Saturday, March 6, 2010


I have been a father for eight years to a wonderful son who is able to amaze me almost each and every day.  I try to teach my child the correct behavior by keeping mindful watch over the way I act and the things I do.  There are times when I fail miserably.
One such time was yesterday afternoon.  My wife Jill and I had picked up my son from his school and drove home.  Jill walked into the house and my son for some reason refused to get out of the car.  After telling him several times to get out of the car and go inside the house, I lost my cool.  "Get in the house, donkey dick!"
I am well aware that "donkey dick" is not the proper way to address my child when trying to discipline him.  But the words seemed to pop out of my mouth before I could stop them.
The plus side of calling him donkey dick (if there is a plus side) was that he instantly jumped out of the backseat of the car and sprinted inside the house.
"Mom, Dad just called me a donkey dick!"  He was laughing as he yelled it, because, one: I just handed over to him the opportunity to swear and get away with and two:  He knew full well I was going to catch hell from his mother.
Sure enough, when I walked into the back door, she was standing there with her hand on her hip and her head cocked to the side.
"Really?  Really?  You called our eight year old child a donkey dick?"  My son stood there next to her and beamed a smile from ear to ear.
"I'm sorry.  It slipped out" I mumbled.
"What did you say?"
I figured she was just putting the screws to me now so I yelled, "It slipped out!"
My wife's reply instantly let me off the hook.  She said it so instinctively and so quickly that I knew I had gained a reprieve and there would be no more talk on the matter.
Her reply?
"That's what she said."


  1. There are worse things to be called than "Donkey Dick".

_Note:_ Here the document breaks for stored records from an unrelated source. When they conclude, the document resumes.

Computed values

## trigonal HfSSe [P3̄m1]
HSE06@PBE results
computed smallest direct gap: 2.485 eV

## A-type Y2O3 [P-3m1], +1% biaxial strain in the (11-20) plane
GW (G0W0@PBEsol) results
computed smallest direct gap: 6.049 eV
measured: unstrained Y2O3 (Ia-3): band gap = 5.6 eV (approximate)

## trigonal magnesium zinc oxide (MgZnO₂) [P3m1]
PBE0@PBE results
computed smallest direct gap: 3.854 eV
measured: MgZnO2 (alloy, P63mc): band gap = 4.5 eV (film)

## rhombohedral mercury zinc telluride (HgZnTe₂) [R3m]
r²SCAN+D3(BJ)-ATM+SOC results
computed smallest direct gap: 0.178 eV

## monoclinic indium gallium aluminum antimonide (InGaAl₂Sb₄) [Pm], -1% strain applied along the [001] axis
PBE0@PBE results
computed smallest direct gap: 1.410 eV

## rhombohedral SiGe [R3̄m], +1% strain applied along the [112̄0] axis
mBJ results
computed smallest direct gap: 0.983 eV

## monoclinic In₂Si₂O₇ [C2/m]
PBE results
computed smallest direct gap: 2.966 eV

## 1T-HfS₂, -2% strain applied along the [11̄00] axis
GW (G0W0@LDA) results
computed smallest direct gap: 2.765 eV

## monoclinic AlB₃N₄ [C2/m], P = 2 GPa
PBE+D3 results
computed smallest direct gap: 2.342 eV

## trigonal mercury zinc selenide (HgZnSe₂) [P3m1], P = 3 GPa
HSE06 results
computed smallest direct gap: 0.690 eV

## Ag3Br2I [P-6m2]
HSE06@PBE results
computed smallest direct gap: 1.389 eV

## quartz (SiO₂) [P3₂21], +1% (0001) biaxial strain, out-of-plane dimension fixed
HSE06@PBE results
computed smallest direct gap: 7.939 eV
measured: unstrained SiO2 (P42/mnm): optical gap = 8.75 eV (single crystal, 290 K, optical absorption threshold)

## trigonal gallium aluminum arsenide (GaAl₂As₃) [P3m1]
GLLB-SC results
computed smallest direct gap: 1.905 eV

## rhombohedral thallium bismuth selenide (Tl₃BiSe₃) [R3m]
PBE results
computed smallest direct gap: 0.986 eV

## rhombohedral cesium lithium indium chloride (Cs₂LiInCl₆) [R3̄m]
GLLB-SC results
computed smallest direct gap: 6.014 eV

## rhombohedral aluminum selenide (Al₂Se₃) [R3]
GW (G0W0@PBE) results
computed smallest direct gap: 2.453 eV
measured: Al2Se3 (wurtzite, P63mc): band gap = 3.1 eV (298 K)

## Ge₄Te₃S, 2D slab, +2.4% in-plane biaxial strain
MS2 results
computed smallest direct gap: 1.136 eV

## orthorhombic scandium indium nitride (Sc₂InN₃) [Immm], (001) biaxial strain, ε = +1.2%
HSE06 results
computed smallest direct gap: 2.962 eV

## monoclinic In₃AlPAs₃ [Pm], P = 3 GPa
LAK results
computed smallest direct gap: 1.389 eV

## hexagonal indium gallium aluminum oxide (In₂GaAlO₆) [P6̄m2], P = 9 GPa
PBE results
computed smallest direct gap: 2.290 eV

## rhombohedral scandium aluminum nitride (Sc₃AlN₄) [R3̄m]
PBE0 results
computed smallest direct gap: 3.374 eV

## cubic cadmium zinc oxide (CdZn₃O₄) [P4̄3m]
LDA results
computed smallest direct gap: 0.249 eV
measured: CdZn3O4 (alloy, P63mc): band gap = 2.46 eV (film, near-band-edge luminescence)

## tungsten selenide (WSe₂), 2D slab, with the lattice vectors of WS₂
HSE06@PBE results
computed smallest direct gap: 2.735 eV

## BiSnSbSe₄, 2D slab
r2SCAN results
computed smallest direct gap: 0.993 eV

## CuAu-ordered InGaP₂ [P4̄m2], (001) biaxial strain, ε = +0.8%
PBE results
computed smallest direct gap: 1.008 eV
measured: unstrained Ga0.5In0.5P (alloy, F-43m): band gap = 1.98 eV

## monoclinic hafnium zirconium oxide (HfZr₃O₈) [Cm]
PBE+U results
computed smallest direct gap: 4.766 eV

## TaSbO5 [Pm]
PBEsol+U results
computed smallest direct gap: 1.858 eV

## orthorhombic gallium aluminum arsenide (Ga₂AlAs₃) [Imm2], (001) biaxial strain, ε = +1.6%
PBEsol results
computed smallest direct gap: 0.638 eV

## orthorhombic BC₂N [P222₁], P = 2 GPa
GW (G0W0@PBE) results
computed smallest direct gap: 3.545 eV

## cubic AlP
PBEsol+D3 results
computed smallest direct gap: 3.408 eV
measured: smallest direct gap = 3.63 eV (zincblende, at zone centre, extrapolated to 0 K)

## tetragonal magnesium tantalum niobium oxide (MgTaNbO₆) [P4₂nm], (001) biaxial strain, ε = +0.75%
HSE06@PBE results
computed smallest direct gap: 4.407 eV

## rocksalt LiBr, P = 1.5 GPa
HSE06 results
computed smallest direct gap: 6.451 eV
measured: LiBr (NaCl structure, Fm-3m) at ambient pressure: band gap = 7.6 eV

    "Stupid Mistake" "Daddy's little Secret" "The 'One too many' child" "Broken Prophylactic"

    Or think how bad it would be if you had whapped your gouty leg with an Olde Tyme walking stick and shouted to the entire populace of the local watering hole and pointed to your young son and shouted, "I shoulda jerk'd off insteada havin him." Then imagine you repeat this phrase more than once. No sir, DOnkey dick not a problem.


    -Black Bartholomew

  2. Thanks for the uplifting words of encouragement! I feel much better. I had totally forgotten about Black Bart and his wicked ways. Do you remember the girl dressed like Shirley Temple? Strange days.